Intel® Ethernet Controller E810 Application Device Queues (ADQ)

Configuration Guide

ID 609008
Date 04/03/2023
Version 2.8
Document Table of Contents

wrk Clients Configuration

Note:ADQ is not required for the clients. The following example sets up clients without ADQ for use in benchmarking the ADQ or non-ADQ NGINX SUT server performance using the wrk benchmark.

The following variables are used in the examples in this section:

$iface The interface in use.
$duration Test time in format <value><unit> (example: 60s for 60 seconds, 3m for 3 minutes).
$client_​num The total number of physical systems being used as clients.
$pathtoicepackage The path to the ice driver package.
$connection_​scale The number of connections per client thread.
$num_​queues_​tc1 From the SUT, the number of queues for application traffic class on the SUT.
$ipaddr From the SUT, the IP Address of the application server's interface under test.
$app_​port From the SUT, the TCP port of the nginx application being run on the SUT.
  1. Perform wrk build:
    1. Download wrk. git clone --branch 4.1.0 https://github.com/wg/wrk.git wrk
    2. Install wrk. yum install -y openssl-devel cd wrk make cp wrk /usr/local/bin
  2. Perform Client configuration.
    1. Enable throughput-performance tuned profile. tuned-adm profile throughput-performance Note:The tuned-adm daemon is not installed by default in RHEL9.0 systems. Install it with the command yum install tuned.

      Check settings are applied correctly:

      cat /etc/tuned/active_profile

      Output: throughput-performance

      cat /etc/tuned/profile_mode

      Output: manual

    2. Stop the irqbalance service.

      systemctl stop irqbalance

    3. Run the set_​irq_​affinity script for all interfaces (included in the scripts folder of the ice package). ${pathtoicepackage}/scripts/set_irq_affinity -x all $iface
    4. Set limits file in /etc/security/limits.conf to include: hard nofile 32768 soft nofile 32768
  3. Perform wrk benchmarking.

    A test run would be one wrk instance per physical client system, each with multiple application threads. Due to the design of wrk itself, it is recommended to keep the number of threads of the client benchmark per client system less than or equal to the number of physical local CPU cores on the client systems. For more predictable results, it is also recommended to run the client benchmark with the total number of threads from all client systems equal to an even multiple of the number of application threads on the SUT. This ensures an even distribution of client load.
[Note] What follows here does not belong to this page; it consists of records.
According to ML-HSE06, glassy Si₃₂Te₅₁Se₁₇ (remark: a learned potential made the glass) has an estimated bandgap without tail states of 1.98 eV.

According to ML-r2SCAN on a learned potential's paths, O vacancy (V_O) diffusion in Sr₃GeO (Pm-3m) (ion charge: -2, path: the easiest) has a migration energy ΔE_m of 3.67 eV.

{"formula": "cubic N4Sc3Tl", "sg": "P-43m, no. 215", "case": "Va(N) center", "xc": "ML-HSE06 hybrid DFT", "remark": "further charges may be stable", "transition level above valence band (+1/0) [eV]": 2.17}
{"formula": "tetragonal PtS", "sg": "P4_2/m, no. 84", "case": "Br(S) center", "xc": "ML-r²SCAN with HSE06 band edges", "remark": "further charges may be stable", "transition level above valence band (+1/0) [eV]": 1.23}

Estimates, from a fitted model

# ML-estimated Debye temperature [K]; ML-estimated ΔH_f [eV/atom]; ML-estimated heat conductivity [W/(m K)]
YbRu4As12, 340, -0.46, 3.3
Ni1.26Fe0.74B, 534, -0.28, 19
LaFeAsO0.9F0.1, 315, -2.01, 3.1
CeY0.3Ta0.7ZrMn, 186, -0.10, 3.7
cubic Zr1.41Cr1.59 (Fd-3m), 296, -0.03, 10
SnGeSe3, 179, -0.38, 1.2
Tb3FeGa7, 313, -0.58, 14
La3SnAs6Ir20Au5, 241, -0.32, 7.7
tetragonal Co3Ge2 (P4/mbm), 406, -0.20, 10
DyPdAs, 264, -1.26, 2.2
SrAg2SnSe4, 164, -0.78, 0.49
Tm4SbPd, 201, -0.84, 2.9
PSe2, 157, -0.16, 2.8
ordered Mg0.75Zn0.25, 363, -0.07, 66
monoclinic Li2Rh2TiS6 [C2/m, monoclinic]; ML-r2SCAN shifted to the HSE06 gap; birefringence at long wavelengths: 0.69
triclinic ZnVSiO5 [P-1, triclinic]; ML-r2SCAN+U; gap slope with pressure: -12 meV/GPa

Machine-learning estimates for materials that may not exist

| Crystal | Space group | System | Functional | γ_surf [J m⁻²] |
|---|---|---|---|---|
| Au1 Na2 Sn3(11-20) surface | P6_3/mmc, hexagonal | - | ML-DFT (r2SCAN) | 0.49 |
| B2 Ge1 O8 Sm2(001) surface | Pbcn, orthorhombic | - | ML-r2SCAN+rVV10 | 1.21 |
| CdYb2F8 | C2/m | (51-2) surface | ML-DFT (r2SCAN) | 0.57 |
| F6 Rb2 Te1(11-20) surface | P321, trigonal | - | ML-DFT (r2SCAN) | 0.13 |
| Al1 As2 Se6(021) surface | C2/c, monoclinic | - | ML-r2SCAN+rVV10 | 0.20 |
| Co1 Mn3 Sc2(0001) surface | P6_3/mmc, hexagonal | - | ML-DFT (r2SCAN) | 1.94 |
| Sc3TlPb2 | P6/mmm | (30-31) surface | ML-DFT (r2SCAN) | 0.91 |
| Cr2 Na2 Se6 Sn1(001) surface | C2/m, monoclinic | - | ML-DFT (r2SCAN) | 0.39 |
| Sr7Cd8SnGe16P32 | I-4 | (110) surface | ML-DFT (r2SCAN) | 0.65 |
| Pd5 Ru2(001) surface | C2/c, monoclinic | - | ML-DFT (r2SCAN) | 1.74 |
| Sr3Ga4O9 | Cmm2 | (110) surface | ML-DFT (r2SCAN) | 1.16 |
| Cu1 Li1 O2(105) surface | I4_1/amd, tetragonal | - | ML-r2SCAN+U+rVV10 | 0.98 |
| Co1 Ni1 Sb2 Y1 Zr1(10-17) surface | R3m, rhombohedral | - | ML-DFT (r2SCAN) | 1.61 |
| Ag1 Bi1 Lu2 O6(10-1) surface | P2_1/c, monoclinic | - | ML-DFT (r2SCAN) | 0.99 |
| ZrNiGa | P-62m | (20-21) surface | ML-DFT (r2SCAN) | 1.98 |
| Ag1 O4 Sm1 Ti1(10-11) surface | P3, trigonal | - | ML-DFT (r2SCAN) | 0.97 |
| LiLaAu2 | P4/nmm | (100) surface | ML-DFT (r2SCAN) | 0.87 |
| Hg1 Na2 O2(211) surface | I4/mmm, tetragonal | - | ML-r2SCAN+rVV10 | 0.53 |
| C1 Ti4(221) surface | Cmmm, orthorhombic | - | ML-DFT (r2SCAN) | 2.14 |
| monoclinic double perovskite Sr2CaMoO6(10-1) surface | - | - | ML-DFT (r2SCAN) | 1.07 |
| Co2 Ni13(211) surface | P-1, triclinic | - | ML-DFT (r2SCAN) | 2.23 |
| Zr2Si | I4/mcm | (112) surface | ML-DFT (r2SCAN) | 2.17 |
| Hf1 O8 Sn3(001) surface | P4/mmm, tetragonal | - | ML-r2SCAN+rVV10 | 1.70 |
| Cr1 Se6 Tb3(010) surface | Pnnm, orthorhombic | - | ML-r2SCAN+rVV10 | 0.96 |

Task: estimate the ML-r2SCAN+rVV10 with HSE06 band edges result for a calcium iodide (0001)/gadolinium vanadate (100) heterostructure (remark: 4f levels left out).
Answer: valence offset (film less substrate) 1.6 eV

Task: estimate the ML-r2SCAN+rVV10 with HSE06 band edges result for a gadolinium titanate (110)/tetragonal barium titanate (110) heterostructure (remark: 4f levels left out).
Answer: valence offset (film less substrate) -0.5 eV

Task: estimate the ML-r2SCAN+rVV10 with HSE06 band edges result for a gadolinium orthogallate (001)/dicopper tin trisulfide (010) heterostructure (remark: 4f levels left out).
Answer: valence offset (film less substrate) -2.9 eV

Q: What does ML-r2SCAN+rVV10 with HSE06 band edges give for a MgAl$_2$C$_2$(10$\bar{1}$1)/manganese dioxide (110) heterostructure?
A: The valence offset (film less substrate) is 1.2 eV.

Task: estimate the ML-r2SCAN+rVV10 with HSE06 band edges result for a sodium lutetium sulfide (0001)/cubic lead titanate (100) heterostructure.
Answer: valence offset (film less substrate) 1.0 eV

Q: What does ML-r2SCAN+rVV10 with HSE06 band edges give for P-3m1 BaMg2P2(0001) on F-43m BP(110)?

    For example, in the case of an ADQ enabled NGINX server with 110 TC1 queues and 10 physical client systems each with 24 physical CPU cores per socket, a recommended configuration would be 10 instances of wrk (one running on each physical client), each with 22 threads. The number of connections can then be linearly scaled to increase the workload evenly across the SUT.

    Note:Average latency is just a measure of how fast the SUT can respond.

    If the SUT is not overloaded then it does not need ADQ to have a decent latency number.

    ADQ shows benefit when you scale up the system beyond what it would normally be able to handle.

    We can start a wrk instance on each client concurrently via a command line script (example below) and then the results added together.

    Example:

    Note:$num_​queues_​tc1, $ipaddr, and $app_​port are the same numbers used from the SUT configuration file="test${buffer_size}.dat" threads=$(( 2 * $num_queues_tc1 / $client_num )) conns=$(( $threads * $connection_scale )) numactl --cpunodebind=netdev:$iface --membind=netdev:$iface wrk --latency -t ${threads} -c ${conns} -d ${duration} "http://${ipaddr}:${app_port}/${file}"